Does it do any good for hardware to be open?

Assuming the OSI approves Hicks’ license, or one like it, is it likely to get much use, and is open hardware going to take the world by storm? Obviously, most people don’t have ready access to a fabrication facility to get chips made or the expertise to tweak chip designs on their own — so how useful is it for hardware designs to be open source?

Sun is one of the few companies to actually have hardware licensed under an open source license, and to have had others take advantage of the openness of the hardware. Sun released the designs for its UltraSPARC T1 chip, codenamed Niagara, in 2006.

Phipps says that releasing the T1 designs under the GPL have actually borne fruit. “In fact, we were gambling to some degree … and I think that gamble has paid off with the creation of freedoms that haven’t existed before, and has grown the knowhow of the free software communities.”

He points out that David Miller added T1 support to the Linux kernel, and that two companies have used the design for new chips.

Phipps did note that the open collaboration process does not work quite the same way with hardware as it does with software.

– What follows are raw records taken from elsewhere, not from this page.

A fitted model's guesses for known or invented materials (not first-principles results):

ML-r2SCAN+rVV10 predicts that indium tantalum gallium tin oxide glass (In0.54Ta0.18Ga0.17Sn0.11O1.735) (remark: a learned potential made the glass) has an E of 109 GPa.
ML-r2SCAN meta-GGA predicts that Fe-Ga-P glass (35 at.% Ga and 14 at.% P, balance Fe) (remark: a learned potential made the glass; the modulus is about 15% above a fully relaxed glass's) has an E of 117 GPa.
ML-r2SCAN+rVV10 gives aluminum indium barium oxide glass (Al0.56In0.35Ba0.09O1.455) (remark: a learned potential made the glass) an E of 109 GPa.
ML-r2SCAN+rVV10 gives amorphous As52Ga24Se24 (remark: a learned potential made the glass) an E of 38.8 GPa.
ML-r2SCAN+rVV10 predicts that amorphous Sn53Ta47 oxide (remark: a learned potential made the glass) has an E of 110 GPa.
ML-r2SCAN+rVV10 predicts that tantalum hafnium titanium oxide glass (Ta0.6Hf0.34Ti0.06O2.3) (remark: a learned potential made the glass) has an E of 107 GPa.
ML-r2SCAN+rVV10 predicts that Te-doped SiO2 glass (14 cation % Te) (remark: a learned potential made the glass) has an E of 61 GPa.
ML-r2SCAN meta-GGA gives amorphous Fe60B22Co18 (remark: a learned potential made the glass; the modulus is about 15% above a fully relaxed glass's) an E of 183 GPa.
ML-r2SCAN+rVV10 predicts that Si0.791B0.154C0.055:H glass (9 at.% H, 1.953 g/cm3) (remark: a learned potential made the glass) has an E of 88 GPa.
ML-r2SCAN+rVV10 predicts that amorphous B41Si34Ca25 oxide (remark: a learned potential made the glass) has an E of 57 GPa.
ML-r2SCAN+rVV10 predicts that titanium aluminum germanium oxide glass (Ti0.53Al0.33Ge0.14O1.835) (remark: a learned potential made the glass) has an E of 124 GPa.
ML-r2SCAN+rVV10 gives hafnium niobium gallium oxide glass (Hf0.73Nb0.14Ga0.13O2.005) (remark: a learned potential made the glass) an E of 136 GPa.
Estimates, from a fitted model

ML-estimated band gap [eV]:
Cd₂.₇Ru₀.₃As₂ | 0.38
Te₂SbSe₂I₃ | 1.22
Li₂AgBiCl₆ | 2.96
NaYBeO₃ | 5.77
AlCd₄O₈ | 2.85
Ge₀.₇TePb₀.₃ | 0.51
Lu₀.₁₉Y₀.₈₁VSe₂O₈ | 2.65
YNbCu2O6 | 2.30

Neural-network predictions for known or invented materials (not simulated directly)

## RbLiCrO₄ (rubidium lithium chromium oxide) (P31c), (112̄0) facet, from the bulk band edges
ML-HSE06 hybrid DFT results
IP: 8.32 eV

## Ba7LaW8N24 (P1), (111) surface
ML-r2SCAN meta-GGA results
surface energy: 0.74 J/m2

He says that once chip designs are finalized, they’re not likely to roll new features into the chips in production — but Sun can roll improvements from others into future generations of the UltraSPARC. “Next time we’re designing a successor chip, we will build into the next chip design knowhow we have gained by looking at what others have done in the community.”

Hicks also acknowledges that “the closer to hardware designs you get, the fewer contributors you will find. I have worked with open source projects from the scripting level down through libraries, driver, kernel, firmware, and now hardware, and the number of people who can participate, contribute, or use the source code decreases as you go down those levels.”

Still, Hicks says that it’s possible to use open source hardware designs with field-programmable gate arrays, “which are quite affordable,” and points to OpenSPARC and the OPENCORES community of open hardware designers as examples of real-world usage of open hardware.

Phipps says that he sees open hardware following in the footsteps of FOSS, though he says mainstreaming of open hardware “will take much longer … to get a foothold.”

But, that doesn’t mean he finds the slower pace discouraging. “Yes, having a fab is really handy, but not the only way you benefit from the code. Creating vectors of freedom is always a good thing to do.”